Elias Cornelius Boudinot, who went by Cornelius, was born on August 1, 1835 near the present site of Rome, Georgia. He was the son of the famous Cherokee leader of the same name, Elias Boudinot, and a white mother from New England. His father, Elias, took his name from the revolutionary leader Elias Boudinot of New Jersey, whose boarding school he had attended and who had aided him financially.[i] Father Elias, whose original family name was Watie, edited and published the first Cherokee newspaper, the Cherokee Phoenix. He believed, along with other Cherokee, like Major Ridge and John Ridge, that the only way the tribe could survive in the United States was through assimilation and acculturation with whites. As a result of these ideas, they formed a pro-American faction known as the “Ridge Party,” and signed the Treaty of New Echota, which removed the Cherokee, on the Trail of Tears, to the Indian Territory, in what is today Oklahoma. For their actions all three were assassinated in 1839.[ii]

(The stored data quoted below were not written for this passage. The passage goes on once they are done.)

half-Heusler lithium magnesium nitride by SCAN0 => calculated direct band gap 4.794 eV [observed: LiMgN (alloy, Fm-3m): band gap 3.3 eV]
tetragonal K2NbO3F (I4mm) by DFT-HSE06 => calculated direct band gap 3.973 eV
InGa3P2As2 (P3m1), at 4 GPa by RS-DDH => calculated direct band gap 1.427 eV
tetragonal ordered Si0.5Ge0.5 (P-4m2), ε_[100] = +1%, uniaxial by GFN1-xTB (tight binding) (remark: doubtful: the gap is so narrow that the bands may be crossed or inverted) => calculated direct band gap 0.101 eV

Computed values

[GGA-PBE] Ge2HfO8Si (P-1, triclinic): mh* (harmonic average over directions) = 1.571 m₀
[r2SCAN+D3(BJ)] Mo3NbS8 (Pmm2, orthorhombic), shear strain of +1.5% between the [100] and [001] directions: mean nearest-neighbor separation = 2.405 angstrom, d_min(Mo–first shell) = 2.403 angstrom, longest Mo–X distance (X = first-shell neighbor) = 2.416 angstrom
[EAM (force field)] CoCuPt2 (R3m, rhombohedral): volume per atom = 13.2 Å^3/atom
[DFT-LDA] GeSiTa2 (Pmmm, orthorhombic), under 1.5 GPa pressure: density of states N(E) averaged over approximately EF ± 0.2 eV = 0.400 states/eV per atom, mean Fermi velocity ⟨vF⟩ = 8.338 10⁵ m/s
[PET-OMAD-S (machine-learned potential)] AsGa3NP (P3m1, trigonal): volume per atom = 17.8 Å^3/atom
[PET-MAD-S 1.6+D3(BJ) (machine-learned potential)] Ga4SSe2Te (P3m1, trigonal), -1.5% (0001) biaxial strain: volume per atom = 24.4 Å^3/atom
[MACE-MPA-0 (machine-learned potential)] LiHgAs3O6 (R3): minimum optical phonon frequency ω_min at the Γ point (imaginary modes negative) = 57.11 cm⁻¹
[PBE0] CdO8W2Zn (P2, monoclinic): theoretical bandgap energy = 5.02 eV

DFT results

[SevenNet-l3i5 (machine-learned potential)] post-perovskite Ga2O3: total-energy difference E − E_R-3c = 254.1 meV atom⁻¹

First-principles data

Formula; Symmetry; Functional; Result
MgCrB4; P6/mmm; r²SCAN; "⟨V_Bader⟩(Mg) 4.9 Å^3; ⟨V_Bader⟩(Cr) 8.5 Å^3; ⟨V_Bader⟩(B) 9.7 Å^3"
CoPO₄ (cobalt(III) phosphate); P2₁/c, No. 14; HSE06; calculated bandgap energy 3.00 eV
Ag₂FeGeS₄; I4̄, No. 82; r²SCAN; "modulus of rigidity (G) 18.3 GPa; elastic modulus (E) 50.1 GPa; negative ratio of transverse to axial strain 0.37; density ρ 4.58 g cm⁻³; modulus of hydrostatic compression 65.1 GPa; AU 0.78"
Ca₂AgGaN; P2₁/m, No. 11; HSE06; calculated bandgap energy 0.00 eV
Formula & System & Functional & Electron affinity [eV] \\
\hline
Ge$_{4}$Te$_{3}$Se & atomically thin sheet & vdW-DF-cx & 3.52 \\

Computed values

Task: estimate the r2SCAN+rVV10 result for hexagonal HfI3 (hafnium triiodide) (P6_3/mcm).
Answer: D_calc 6.26 g/cc, decomposition energy ΔEd (compound minus competing phases) -38 meV atom⁻¹, cohesive energy per atom 3.76 eV per atom and density of states at the Fermi level 0.33 per eV per atom

Task: estimate the r²SCAN result for trigonal ZrTi3Sb4 (P-3m1).
Answer: D_calc 6.55 g/cc, decomposition energy ΔEd (compound minus competing phases) 4 meV atom⁻¹, cohesive energy per atom 4.36 eV per atom and density of states at the Fermi level 0.79 per eV per atom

First-principles data

Calculations on SnWO₅ in Pm, #6 ((001) in-plane biaxial strain of +1.6%) with SevenNet-l3i5 (machine-learned potential) yield an atomic volume of 15 Å^3/atom.
Calculations on MgCd₂Zn₃O₆ in C222, #21 ((010) in-plane biaxial strain of +0.5%) with PBE yield an atomic volume of 14 Å^3/atom.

DFT results

Task: estimate the the study of a defect (r2SCAN, against HSE06's band edges) result for the Ru interstitial (Ruᵢ) in MgSiO₃ (magnesium metasilicate) [Pbcn].
Answer: defect's formation energy in mid-gap, under the growth that favours it 6.02 eV and mid-gap cost of interstitial Ru from its element 6.02 eV

Q: What does DFT-r2SCAN give for the (201) surface of CaPt2AlSi [P4/nmm]?
A: The work function is 3.7 eV.

Task: estimate the DFT-r2SCAN result for Fe-langasite TaFe₃Sr₃Si₂O₁₄.
Answer: shear modulus 39 GPa and Young's modulus 103 GPa

Q: What does DFT (LDA) give for the (011) facet of Sn₂Ta [Fddd]?
A: The surface energy is 1.4 J/m².

Task: estimate the r2SCAN, with faces that a learned potential relaxed and DFT didn't result for SrSi4O9 [P-6c2] (face: (1 1 2)).
Answer: formation energy of a 5 nm particle, from slabs that a learned potential relaxed and DFT didn't -2.926 eV per atom

Task: estimate the DFT-r2SCAN result for NiLa₄LiO₈ [Cmmm].
Answer: shear modulus 82 GPa and Young's modulus 208 GPa

Task: estimate the DFT-r2SCAN result for In₆Ni₄Y [I4̄2m].
Answer: mean energy of a set of vacancies 1.51 eV

Q: What does r2SCAN+rVV10 give for CrPrCaO₄ [Cmc2₁] (remark: 4f moments left out)?
A: The net moment is 0.0 μB per atom.

Q: What does DFT-r2SCAN give for the (102) facet of NbRbN₂ [Pbca]?
A: The surface energy is 1.3 J/m².

Task: estimate the DFT-r2SCAN result for HfZrN [Pmn21].
Answer: volume 16 Å³ per atom

Task: estimate the the free ion's multiplets result for Sm3ThAs4 [Cmmm].
Answer: free f ion's effective moment at 300 K 1.6 μB

Q: What does r2SCANh give for Mg4Ti5SiO16 [Cm]?
A: The calculated band gap is 3.8 eV.

Q: What does the study of doping limits (r2SCAN, against HSE06's band edges) give for Sb₆O₈Te [R3̄]?
A: The p-type doping limit above the valence-band top is 1.00 eV.

Task: estimate the DFT-r2SCAN result for ScCu17Ag [R3m].
Answer: volume 13 Å³ per atom

Q: What does DFT-r2SCAN give for Ta₁₁LiSi₂₄ [C2]?
A: The bulk modulus is 183 GPa.

Task: estimate the DFT-r2SCAN result for the (12-31) surface of Ta7Ru6B8 [P6/m].
Answer: work function 4.6 eV

Q: What does B3LYP give for Bi₈Lu₇CaO₃₂ [P1] (remark: the magnetic order is undecided)?
A: The net moment is 0.0 μB per atom.

Q: What does DFT-r2SCAN give for the (301) facet of AlNi₈ [I4/mmm] (slab: large)?
A: The adsorption energy of O by r2SCAN is -0.382 eV.

Task: estimate the DFT-r2SCAN result for the (100) facet of GaCu₂Te₃ [Imm2].
Answer: surface energy 0.4 J/m²

Q: What does a search for hops corrected in HSE06 (with a learned potential, which alone relaxed some or all structures) give for PbGe2O6 [P-31m]?
A: The migration barrier for O by vacancies along the easiest path, by HSE06 is 1.44 eV.

Task: estimate the r2SCAN+U+rVV10 result for the (100) facet of Mn₂SiO₄ (manganese(II) orthosilicate) [Pnma].
Answer: semilocal electron affinity 2.00 eV and semilocal ionisation energy 4.74 eV

Q: What does r2SCAN+rVV10 give for the (101̄) facet of Nb₉O₂₅As [C2]?
A: The semilocal electron affinity is 4.92 eV and the semilocal ionisation energy is 7.66 eV.

Task: estimate the r2SCAN+rVV10 result for the (021) facet of ZrHf₂O [Cc].
Answer: surface energy 2.2 J/m²

Q: What does r2SCANh give for Zn₁₅PbSi₈O₃₂ [P1]?
A: The calculated band gap with spin-orbit coupling is 3.44 eV, the density is 4.51 g/cm³ and the energy above competing phases is 40 meV/atom.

Young Cornelius was just four when his father was cut down in his prime. Without his father’s influence, he was raised and educated in New England among his mother’s family in Vermont, as fear spread among the Boudinots and Ridges that they themselves might also be a target if they remained in Cherokee territory. Receiving a first-class education in New England, Cornelius worked for a year as a civil engineer with a railroad company in Ohio. But, like many youths in the 1830’s, he set out to make a fortune in the West.[iii]

Whether out of fear or for some other reason, Cornelius Boudinot did not travel to his father’s ancestral homeland, the land of his birth, in the old Cherokee Nation, but instead settled in Fayetteville, Arkansas in the 1850’s. There he would be close to his father’s brother, Stand Watie, who lived nearby in the new Cherokee Nation, just over the Arkansas border. While in Arkansas, Boudinot studied law, passed the bar in 1856, and began editing a newspaper, the Arkansian. He was fast becoming a well-respected member of Arkansas society, especially in the realm of politics. In 1860, as “secessionitis” was germinating across the South, Boudinot was elected chairman of the Arkansas Democratic Party’s state central committee. After his election, he moved to the state capital of Little Rock.[iv]

In November 1860, the “Secession Crisis” finally came to a head when Republican Abraham Lincoln was elected to the presidency with less than 40 percent of the popular vote. Fire-eaters in the Deep South had long threatened to dissolve the Union should anyone hostile to Southern interests gain the White House. South Carolina did not waste any time, seceding on December 20 of that year. Mississippi soon followed on January 9, 1861, and by February 1, seven Southern states had voted in special conventions to leave the United States and form a new government. This new Southern nation was born in February and Jefferson Davis of Mississippi was elected its first president. Boudinot notified his uncle, Cherokee leader Stand Watie, that a Southern Confederacy had been formed in Montgomery. “Active preparations are being made to commence an attack on Ft. Sumpter [sic] and the attack and capture are considered a foregone conclusion,” he wrote, and, because of these actions, “State authorities at Little Rock have taken possession of the Arsenal there.”[v]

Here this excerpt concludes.